Andrew, do we have questions?

speaker
Operator

Yes. So we will now begin the question and answer session. To ask a question, you may press star then 1. on your telephone keypad. If you're using a speakerphone, please pick up your handset before pressing the keys. If at any time your question has been addressed and you would like to withdraw your question, please press star then 2. At this time, we will pause momentarily to assemble our roster. The first question comes from Doug Harder with Credit Suisse. Please go ahead.

speaker
Doug Harder

Thanks. Given the size of the book value decline in the first quarter and so far in April, how do you think about what the right size of the balance sheet is and how much more capacity you have to increase that if you see the opportunity?

speaker
MBS

Good morning, Doug, and thanks for calling in. So when you do have a book value decline, the leverage goes up naturally. And we started the quarter at 6.1 times leverage, and it has crept up to the mid to high sevens. We do own a number of treasuries still, and we have not reinvested April and expected May paydowns. So we do have on the table that amount of reinvestment opportunities. between 12% and 15%. It would be unlikely at this point unless the opportunities became extraordinarily good, and I'm talking like 18% or so, for us to be above 8.5% to 8.6% times leverage. So look at it that way, and I think that gives you a good tablet for how we're looking at things.

speaker
Doug Harder

Got it. And then just on the dividend comment, You know, if I take the current dividend divided by your updated April book value, you know, that gives me, you know, kind of a number north of, you know, a 15% required return to kind of, you know, generate that. And that would be kind of after expenses. You know, you're talking 12 to 15% returns that you're seeing in the market. You know, just curious as to kind of your commentary around the comfort in that dividend level.

speaker
MBS

So based on the historic assets that we own and based on the current investment opportunities, we definitely can support that dividend. We have not had a longer-term discussion with the board in terms of third or fourth quarter yet, but we currently feel very comfortable with what we're paying, and that supports Scott's comments.

speaker
Doug Harder

Okay.

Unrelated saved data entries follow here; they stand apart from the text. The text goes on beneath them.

Relaxed structures from a DFT study of interstitial Fe in ZrO2 (P21/c)

They can include metastable forms and reference structures, such as a clean host or a free molecule. Learned potentials proposed many of the starting structures, and made any amorphous part.

A periodic cell (FeO48Zr24, charge +1, atomic moments summing to 3 μB), relaxed in r2SCAN:
73
Lattice="6.0144 -5.2253 -5.2696 6.0144 5.2253 -5.2696 3.4302 0 10.5104" pbc="T T T"
O 8.57 0.855 -7.086
Zr 10.325 -0.191 -6.786
Zr 7.411 2.386 -6.401
Zr 7.185 -2.816 -6.24
O 9.019 -1.702 -6.05
O 10.942 1.268 -5.355
O 11.398 -1.272 -5.167
O 6.356 4.001 -5.212
O 6.214 -1.263 -5.099
O 8.071 -3.449 -4.403
O 8.093 1.762 -4.431
Zr 9.829 -2.394 -4.142
Zr 9.841 2.832 -4.137
Zr 6.935 0.22 -3.713
Zr 12.071 0.223 -3.733
O 8.656 -0.858 -3.444
O 5.34 -3.877 -2.702
O 10.49 1.346 -2.739
O 5.296 1.357 -2.739
O 5.829 -1.345 -2.492
O 10.977 -1.344 -2.517
Fe 3.146 2.555 -2.537
O 5.892 3.904 -2.55
O 7.682 -4.349 -1.787
O 7.649 0.864 -1.807
O 12.816 0.868 -1.819
O 2.5 0.855 -1.728
Zr 14.562 -0.207 -1.568
Zr 4.285 -0.245 -1.484
Zr 9.405 -0.212 -1.52
Zr 6.505 -2.825 -1.079
Zr 6.484 2.408 -1.099
O 3.114 -1.771 -0.814
O 8.237 -1.737 -0.803
O 8.228 3.478 -0.827
O 4.892 1.28 -0.1
O 10.059 1.267 -0.117
O 5.41 -1.263 0.138
O 10.568 -1.272 0.124
O 7.247 -3.475 0.837
O 7.23 1.747 0.816
O 12.371 1.74 0.827
Zr 8.972 -2.389 1.117
Zr 8.968 2.827 1.093
Zr 6.053 0.228 1.538
Zr 11.192 0.225 1.518
Zr 0.921 0.223 1.567
O 7.791 -0.859 1.822
O 12.945 -0.931 1.807
O 2.667 -0.847 1.819
O 7.79 4.358 1.797
O 9.604 -3.888 2.549
O 9.648 1.343 2.504
O 4.481 1.357 2.54
O 10.129 3.878 2.711
O 4.975 -1.341 2.762
O 10.106 -1.34 2.765
O 6.808 0.887 3.459
Zr 8.518 -0.212 3.731
Zr 3.399 -0.214 3.752
Zr 5.625 -2.832 4.16
Zr 5.622 2.406 4.169
O 7.386 3.484 4.416
O 7.362 -1.748 4.458
O 9.254 1.269 5.111
O 9.12 -3.982 5.203
O 4.075 1.279 5.186
O 4.534 -1.262 5.378
O 6.455 1.723 6.092
Zr 8.292 2.831 6.206
Zr 8.067 -2.389 6.408
Zr 5.164 0.198 6.804
O 6.904 -0.865 7.108

A periodic cell (FeO48Zr24, atomic moments summing to 2.1 μB), relaxed in r2SCAN:
73
Lattice="6.0144 -5.2253 -5.2696 6.0144 5.2253 -5.2696 3.4302 0 10.5104" pbc="T T T"
O 8.488 0.868 -7.047
Zr 10.225 -0.213 -6.806
Zr 7.322 -2.827 -6.362
Zr 7.294 2.381 -6.334
O 9.059 -1.752 -6.094
O 10.897 1.272 -5.406
O 6.23 -1.279 -5.136
O 11.359 -1.253 -5.145
O 6.229 3.948 -5.132
O 8.07 -3.481 -4.44
O 8.059 1.732 -4.436
Zr 9.793 -2.399 -4.157
Zr 9.792 2.83 -4.165
Zr 12.041 0.239 -3.794
Zr 6.88 0.211 -3.716
O 8.634 -0.87 -3.444
O 5.297 -3.884 -2.752
O 10.461 1.333 -2.782
O 5.292 1.348 -2.732
O 11.003 -1.359 -2.484
O 5.792 -1.344 -2.513
O 5.774 3.879 -2.511
O 7.625 -4.354 -1.818
O 2.473 0.86 -1.799
O 7.621 0.895 -1.809
O 12.894 0.95 -1.842
Zr 14.635 -0.211 -1.587
Zr 4.203 -0.223 -1.521
Zr 9.384 -0.176 -1.526
Zr 6.463 -2.819 -1.119
Zr 6.433 2.39 -1.087
Zr 11.533 2.353 -1.054
O 3.024 -1.747 -0.813
O 8.201 -1.745 -0.823
Fe 12.022 -0.39 -0.771
O 8.141 3.5 -0.798
O 4.855 1.258 -0.111
O 9.854 1.341 -0.033
O 5.357 -1.277 0.11
O 10.526 -1.265 0.112
O 7.2 -3.465 0.81
O 7.136 1.774 0.867
O 12.317 1.791 0.868
Zr 8.929 -2.389 1.084
Zr 8.899 2.833 1.129
Zr 0.863 0.221 1.538
Zr 6.011 0.186 1.525
Zr 11.102 0.255 1.585
O 12.891 -0.864 1.746
O 2.577 -0.887 1.819
O 7.755 -0.877 1.803
O 7.769 4.42 1.799
O 9.626 -3.876 2.493
O 4.425 1.323 2.512
O 9.537 1.368 2.584
O 4.895 -1.37 2.743
O 10.068 -1.35 2.748
O 10.135 3.869 2.719
O 6.738 0.772 3.46
Zr 3.329 -0.25 3.74
Zr 8.488 -0.257 3.754
Zr 5.577 2.267 4.139
O 7.411 3.385 4.325
O 7.312 -1.774 4.448
O 9.189 -3.964 5.137
O 3.986 1.239 5.153
O 9.15 1.246 5.177
O 4.477 -1.266 5.377
O 6.332 1.753 6.07
Zr 8.059 -2.4 6.352
Zr 8.084 2.813 6.371
Zr 5.169 0.205 6.775
O 6.915 -0.844 7.059

A periodic cell (FeO48Zr24, atomic moments summing to 2.2 μB), relaxed in r2SCAN:
73
Lattice="6.0144 -5.2253 -5.2696 6.0144 5.2253 -5.2696 3.4302 0 10.5104" pbc="T T T"
O 8.461 0.8 -7.016
Zr 10.225 -0.26 -6.757
Zr 7.355 -2.878 -6.398
Zr 7.336 2.386 -6.361
O 9.098 -1.836 -6.101
O 10.833 1.205 -5.283
O 11.465 -1.276 -5.17
O 6.218 3.943 -5.157
O 6.32 -1.311 -5.108
O 8.196 -3.611 -4.515
O 8.037 1.818 -4.413
Zr 9.927 -2.461 -4.203
Zr 4.719 -2.457 -4.125
Zr 9.784 2.835 -4.11
Zr 6.835 -5 -3.7
Zr 12.033 0.181 -3.695
Zr 6.899 0.277 -3.743
O 8.719 -0.767 -3.56
Fe 7.583 -2.369 -3.106
O 5.317 1.344 -2.732
O 10.48 1.343 -2.699
O 5.175 -3.965 -2.643
O 5.884 -1.374 -2.501
O 10.983 -1.364 -2.504
O 5.812 3.861 -2.518
O 7.686 -4.253 -1.874
O 2.517 0.818 -1.813
O 7.67 0.858 -1.819
O 12.819 0.853 -1.8
Zr 14.545 -0.251 -1.542
Zr 4.242 -0.244 -1.526
Zr 9.404 -0.227 -1.52
Zr 6.493 2.387 -1.111
Zr 6.352 -2.881 -0.965
O 8.163 -1.756 -0.872
O 3.074 -1.781 -0.811
O 8.217 3.496 -0.815
O 4.955 1.225 -0.128
O 10.054 1.245 -0.108
O 10.515 -1.292 0.107
O 5.358 -1.296 0.155
O 7.231 -3.543 0.838
O 7.246 1.721 0.813
O 12.381 1.711 0.835
Zr 8.97 -2.438 1.082
Zr 8.967 2.817 1.106
Zr 6.084 0.188 1.534
Zr 11.195 0.196 1.534
O 2.6 -0.869 1.847
O 7.792 -0.92 1.809
O 12.905 -0.915 1.816
O 7.771 4.317 1.832
O 9.641 -3.916 2.494
O 4.54 1.302 2.515
O 9.614 1.324 2.51
O 10.104 -1.389 2.738
O 10.12 3.859 2.735
O 4.95 -1.357 2.772
O 6.834 0.843 3.453
Zr 8.548 -0.256 3.74
Zr 3.379 -0.219 3.724
Zr 5.63 -2.846 4.187
Zr 5.626 2.36 4.156
O 7.335 3.467 4.447
O 7.381 -1.769 4.464
O 9.196 -3.976 5.138
O 4.035 1.249 5.137
O 9.182 1.24 5.14
O 4.535 -1.291 5.385
O 6.364 1.712 6.074
Zr 8.091 2.824 6.363
Zr 5.211 0.177 6.778
O 6.966 -0.894 7.076

A periodic cell (FeO96Zr48, charge +2, atomic moments summing to 2 μB), relaxed in r2SCAN:
145
Lattice="-4.2916 10.4506 -5.2504 -4.2916 -10.4506 -5.2504 -6.8758 0 10.5295" pbc="T T T"
Zr -7.911 0.212 -8.845
O -8.819 -1.336 -7.728
O -6.926 -4.346 -7.066
O -6.971 0.87 -7.058
Zr -10.412 -0.216 -6.717
Zr -8.111 -2.831 -6.339
Zr -8.128 2.425 -6.323
O -6.369 -1.736 -6.117
O -6.378 3.485 -6.064
O -4.529 -3.959 -5.37
O -4.536 1.268 -5.377
O -4.535 6.491 -5.362
O -4.563 -9.165 -5.32
O -9.686 1.268 -5.342
O -9.206 -1.267 -5.141
O -7.356 -3.471 -4.433
O -7.343 1.761 -4.429
O -7.372 6.966 -4.427
Zr -10.764 -2.423 -4.159
Zr -5.611 -2.398 -4.16
Zr -5.667 -7.593 -4.142
Zr -5.612 2.847 -4.141
Zr -5.667 8.045 -4.137
Zr -8.481 0.217 -3.766
Zr -8.547 -5.005 -3.722
Zr -3.392 -5.004 -3.721
Zr -3.387 0.216 -3.725
Zr -8.547 5.439 -3.71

Thank you.

speaker
MBS

Thank you very much.

speaker
Operator

The next question comes from Trevor Cranston with JMP Securities. Please go ahead.

speaker
Trevor Cranston

Hey, thanks. There's obviously a lot of volatility and spread widening in the first quarter. Can you guys talk about kind of where you see things today, how much risk you see of additional widening in the MBS market? what your thoughts are on the potential for continued great volatility and Fed policy going forward over the rest of the year.

speaker
MBS

Thanks. You wouldn't have thought, looking at February 15, 2020, that we'd be looking at investment opportunities 26 months later in the 12% to 15% area, because that's about 500 basis points better than what we were looking at then. And I think that those changes highlight the risks that are inherent in the current environment. The geopolitical risks, we can't do anything about. They're there. We respect them. We're being cautious about them. And we understand that they could be existential. We just don't know how crazy they could get. However, in the mortgage spread widening, we look back through the subprime crisis, which I think highlights how bad things can get. And we're within a standard deviation or so of being normal on that. So we are not fully invested, but we are adequately invested. And as Scott said in his comments, and as we've said in our monthly company updates, we took more than $2 billion of treasuries and reinvested them into mortgages. But we did it over a 10- or 12-week period, and we caught some of the widest spreads. And we also bought some assets a little tighter than we wanted to. We've left some out. cash on the table to reinvest if we do get a widener. But as I said, we are very respectful of the risks that are out there, and we're cautiously watching those. And we're probably not investing that last of opportunities of cash that we have as we, as I said, are being respectful of that. In terms of the second question that you asked, I don't think that the capital markets can let mortgage spreads get crazy wide for a long period of time. So if they get to levered returns of 18% to 20%, it would probably be very short-lived. Even the high-yield indices have not gone out like, what, 110 basis points or so? Nope. So anyway, that's our thoughts on that. I hope that answers your question.

speaker
Trevor Cranston

Yeah, that's helpful. And then in terms of the coupon positioning of the portfolio, you guys have obviously been moving up in coupon somewhat. Can you maybe just talk about kind of what the pace you'd expect that rotation to continue at, or if you're comfortable continuing to own the larger discount bonds that you guys currently have in the portfolio?

speaker
Jim

Sure, Trevor. This is Mark. So I believe we're probably almost done with kind of rotating out of some of the lower coupons and the upper coupons. And mainly that's because the lower coupons have pretty much fully extended. They have good convexities and they're good assets. So I would, when you look at our portfolio at our next update, you'll probably see us maintain most of those lower coupons. All the reinvestments are going to go in the upper coupons. But we've done, for the most part, all the rotation out. Maybe there'll be some little things on the end. But we really like the assets in the lower coupon just because they've extended so much already. And the convexities are great.

speaker
Trevor Cranston

Okay, that's helpful. Thank you.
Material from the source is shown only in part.